Filter (exclude) rows that are already in database

I do some stuff and then I want for each row to query the database and then exclude all rows from the workflow that are already in the database.

Notes:

  • I can not use Database looping as the actual query is a chemical structure query and not an IN() query

I created a table row to variable loop start and use the variable for a database reader and then convert that value to a variable used in Row Filter node. However this leads to an empty table error when no record is found in database. Using the empty table switch I get a different issue, namley in the loop end:

Variable Loop End Execute failed: Input table’s structure differs from reference (first iteration) table: different column counts 7 vs. 8

So how can I sanely do this?
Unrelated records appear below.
Calculated properties

## MoF6 adsorbate on the clean (110) surface of molybdenum, coverage 0.89 per nm², reacted: split into MoF4 (on Mo) and 2 × F (on Mo), 2 Mo-F bonds opened
rev-vdW-DF2 results
remark: the same calculation in r2SCAN+rVV10 missed its lab check; other products may be lower
reactive adsorption energy from the gas (negative if exothermic): -5.21 eV

## 3-hexyne adsorbed on Si(100)-(2×1), with one OH and one H on each dimer, and every OH on the same side of the row, coverage 0.85 per nm², reacted: 2 of its C on 1 Si, inserted into a surface bond, and in the surface 1 Si-Si bond opened
r²SCAN+rVV10 results
remark: not checked against measurements; other products may be lower
reactive adsorption energy from the gas (negative if exothermic): -1.92 eV

## GaEt3 adsorbed on bare Ge(100), with buckled dimers (p(2×2)), coverage 0.78 per nm², reacted: split into GaC4H10 (on Ge) and C2H5 (on Ge), 1 Ga-C bond opened
rev-vdW-DF2//r²SCAN+rVV10 results
remark: the same calculation in r2SCAN+rVV10 missed its lab check; other products may be lower
reactive adsorption energy from the gas (negative if exothermic): -2.05 eV

## AlMeCl2 adsorbed on bare Ru(0001), coverage 0.99 per nm², reacted: split into AlCH3Cl (on Ru) and Cl (on Ru), 1 Al-Cl bond opened
vdW-DF2 results
remark: the same calculation in r2SCAN+rVV10 missed its lab check; counts from the monomer, though the vapour can be largely dimers; other products may be lower
reactive adsorption energy from the gas (negative if exothermic): -1.49 eV

## SiF2 adsorbed on α-cristobalite SiO2(101) with 2.4 –OSi(CH3)3 and 2.4 –OH per nm², coverage 0.61 per nm², reacted: SiCH3F2 (with CH3 from the surface, on Si)
r²SCAN+rVV10 results
remark: not checked against measurements; one of several forms of this termination; other products may be lower
reactive adsorption energy from the gas (negative if exothermic): -1.84 eV

## WCl6 adsorbed on bare Ir(111), coverage 0.98 per nm², reacted: split into WCl5 (on Ir) and Cl (on Ir), 1 W-Cl bond opened
rev-vdW-DF2 results
remark: the same calculation in r2SCAN+rVV10 missed its lab check; other products may be lower
reactive adsorption energy from the gas (negative if exothermic): -3.57 eV

## MoO2Cl2 adsorbed on bare Co(0001), coverage 1.19 per nm², reacted: split into MoO2Cl (on Co) and Cl (on Co), 1 Mo-Cl bond opened
vdW-DF2 results
remark: the same calculation in r2SCAN+rVV10 missed its lab check; other products may be lower
reactive adsorption energy from the gas (negative if exothermic): -1.54 eV

## SiH3(NMe2) adsorbed on bare β-Ga2O3(010), coverage 0.73 per nm², reacted: split into SiC2H8N (on Ga and O) and H (on Ga), 1 Si-H bond opened
HSE06-D3//r²SCAN+rVV10 results
remark: not checked against measurements; the surface is metastable, as it has a lower form; other products may be lower
reactive adsorption energy from the gas (negative if exothermic): -3.78 eV

## ClF3/α-Al2O3(0001) adsorption system, bare surface, coverage 0.73 per nm², reacted: split into F2Cl (on Al) and F (on Al), 1 Cl-F bond opened
r²SCAN+rVV10 results
remark: not checked against measurements; other products may be lower
reactive adsorption energy from the gas (negative if exothermic): -4.70 eV

## Si2H6 adsorbed on TiN(111), with a full layer of O in the places of the next N, coverage 1.08 per nm², reacted: split into 2 × SiH3 (on O), 1 Si-Si bond opened
rev-vdW-DF2 results
remark: not checked against measurements; an idealized termination; other products may be lower
reactive adsorption energy from the gas (negative if exothermic): -1.69 eV

## AlMe2Cl adsorbed on W(110), with half a layer of O in threefold hollows (2×1), coverage 0.88 per nm², reacted: split into AlCH3Cl (on O) and CH3 (on W), 1 Al-C bond opened
vdW-DF2 results
remark: not checked against measurements; counts from the monomer, though the vapour can be largely dimers; other products may be lower
reactive adsorption energy from the gas (negative if exothermic): -1.51 eV

## EtSH adsorbed on hydroxylated wurtzite ZnO(0001), with 5.6 bridging OH per nm², coverage 0.92 per nm², reacted: split into C2H5S (on Zn) and H (on O), 1 S-H bond opened
HSE06-D3//r²SCAN+rVV10 results
remark: not checked against measurements; the slab has an unscreened polarization field; other products may be lower
reactive adsorption energy from the gas (negative if exothermic): -2.13 eV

I mean this seem to me a very basic thing to do yet knime seems to make these overly complex…

Hi,

the loop end node has problems because with now row in the empty branch it does not know how to collect the data. Your solution with the empty table switch works if you insert in the empty branch an Add Empty Rows node followed by a Column Renamer Node. The column names need to be identical in both branches. Then the loop end node can collect the results correctly. Finally you have to filter out the empty table rows.

Best regards

Jerry 

thanks. My solution was to change the SQL statement so that it always returns a row:

SELECT (
SELECT
my_column
FROM
my_table
WHERE
id = $$id$$
) AS my_column FROM dual

this is for oracle. for other databases the from dual can be omitted.

I then use the missing value node to generate an empty string which in my case will do nothing in the subsequent workflow.